Traffic Managers


Employment Prospects


Traffic managers work for advertising agencies. They may also work for public relations companies and related services. In May 2019, approximately 28,600 advertising and promotions managers, including traffic managers, were working in the United States. The majority work in advertising, public relations, and related businesses, while others are employed in radio and TV broadcasting and in newspaper, book, periodical, and directory publishers.

Starting Out

Traffic managers may start as interns or in entry-level positions in traffic management departments and work their way up through the ranks. Most companies prefer to hire traffic managers with at least three or more years of experience in traffic management or creative services. They often find jobs through professional associations, employment Web sites, and by networking at industry events. School career services offices may also have job and internship postings in advertising, public relations, and marketing agencies.

Advancement Prospects

Traffic managers with more than four or five years of experience may advance to become senior traffic managers. Their responsibilities may expand to include managing staff and studying the traffic management process and making recommendations to improve efficiencies while cutting costs.

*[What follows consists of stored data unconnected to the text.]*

Calculated properties

formula & space group & functional & result \\
\hline
AgCu3Mn4O12 & Im-3 & r2SCAN+U & mean Bader charge (Ag) 0.90 e; mean Bader charge (Cu) 1.25 e; mean Bader charge (Mn) 2.04 e; mean Bader charge (O) -1.06 e \\
C6H12CaO14P2 & P-1, triclinic & r2SCAN+rVV10 & mean Bader charge (Ca) 1.68 e; mean Bader charge (H) 0.47 e; mean Bader charge (C) 0.73 e; mean Bader charge (P) 3.87 e; mean Bader charge (O) -1.39 e \\
CoSnS2O8 & P-1, triclinic & r2SCAN+U & mean Bader charge (Co) 1.53 e; mean Bader charge (Sn) 1.64 e; mean Bader charge (S) 4.08 e; mean Bader charge (O) -1.42 e \\
CeLiKBr6 & P-31c, trigonal & r2SCAN+rVV10 & mean Bader charge (K) 0.86 e; mean Bader charge (Li) 0.91 e; mean Bader charge (Ce) 2.06 e; mean Bader charge (Br) -0.64 e \\
C10H12CdN10O4S2 & P2_1/c, monoclinic & r2SCAN+rVV10 & mean Bader charge (Cd) 1.29 e; mean Bader charge (C) 0.73 e; mean Bader charge (O) -1.25 e; mean Bader charge (N) -0.65 e; mean Bader charge (H) 0.21 e; mean Bader charge (S) 0.17 e \\
Fr2Zn3I8 & Cm & r2SCAN+rVV10 & mean Bader charge (Fr) 0.85 e; mean Bader charge (Zn) 0.79 e; mean Bader charge (I) -0.51 e \\
Zn5Ag4Pt & P4/mmm, tetragonal & DFT (r2SCAN) & mean Bader charge (Pt) -0.75 e; mean Bader charge (Ag) -0.26 e; mean Bader charge (Zn) 0.36 e \\
Mn2ErBaO5 & P4/nmm, tetragonal & r2SCAN+U & mean Bader charge (Ba) 1.55 e; mean Bader charge (Er) 2.21 e; mean Bader charge (Mn) 1.59 e; mean Bader charge (O) -1.39 e \\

Crystal, Symmetry, Case, Method, Remark, Result, observed
SrPd2Ga3, P6/mmm, -, DFT-HSE06, -, energy of formation -0.73 eV/atom, -
Sc3Au2Cu, P4/mmm, "(101) surface, 12.6 Å film", r2SCAN+SOC, -, work function 3.46 eV, -
Cu2Sb2Se5, C2/m, -, DFT (LDA), -, density of states within about 0.2 eV of the Fermi level 0.555 states/eV per atom, -
Ga8Se5S3, P3m1, "Sn substituting for Ga (site 2 of 8), 1 in 24", r2SCAN+D3(BJ), -, lattice constant a 3.716 Å; lattice constant c 31.73 Å; mean distance from the doped site to its 4 nearest neighbours 2.638 Å; change in volume per atom 1.288 %, -
Hf4CuAg3Ge8, I-42m, -, GAM, -, density of states within about 0.4 eV of the Fermi level 0.359 states/eV per atom, -
ZrRuRhGa (110), F-43m, t_film = 4.4 Å, DFT-PBEsol, -, work function 4.22 eV, -
calcium hexafluorotitanate, R-3, "In atom occupying a Ti lattice site, 1 out of 4", DFT-PBEsol, -, largest spin moment on one atom 0.112 μB, -
ScHfN2 (11-20), R-3m, t_film = 4.8 Å, HSE12s, doubtful: it includes the strain energy of another functional's geometry, surface energy 3.34 J/m2, -
Ta2NbW3 (010), Cmmm, t_film = 20.4 Å, DFT-HSE06, -, density of states within about 0.2 eV of the Fermi level 0.688 states/eV per atom, -
In6AlGaPtO8, F-43m, -, HISS+SOC, -, transverse speed of sound in a polycrystal 3.013 km/s; elastic Debye temperature 413.0 K, -
magnesium selenide, R3m, -, r2SCAN+D3(BJ), -, calculated widest gap near the Fermi level 3.329 eV; calculated gap between filled and empty levels 3.329 eV, "MgSe (zinc blende, F-43m): band gap 4.05 eV (300 K)"
VAl5, P6_322, -, DFT-PBEsol, -, energy of formation -0.14 eV/atom, -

* Mo1 S2 Se2 W1 in P-3m1, uniaxial ε_[1-100] = +1%, ε⊥ = 0: GGA-PBEsol computed direct band gap 1.289 eV [experiment: Mo1 S2 Se2 W1 (alloy, P63/mmc): optical gap 1.74 eV (nanostructure, UV-Vis absorbance)]
* moschelite (mercury(I) iodide), uniaxially strained by +1.5% along [100]: HSE06@PBE computed direct band gap 2.603 eV
* Cu2 Ge1 O2 in C2/c: PBE0 computed direct band gap 3.338 eV
* F1 Na2 Te2 Y1 in Cmmm: GW (G0W0 from PBE) computed direct band gap 2.324 eV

Traffic managers may become independent consultants, working on a project-by-project basis for advertising agencies, public relations companies, and related services.

Tips for Entry

Get a foot in the door by taking an internship in the traffic department or other creative services department of an advertising agency.

Explore the Web sites of professional associations such as the 4A's and the Advertising Educational Foundation to learn more about upcoming events and networking opportunities.

Read industry publications such as Ad Age ( and Adweek ( for industry news, webinars, events, and job postings.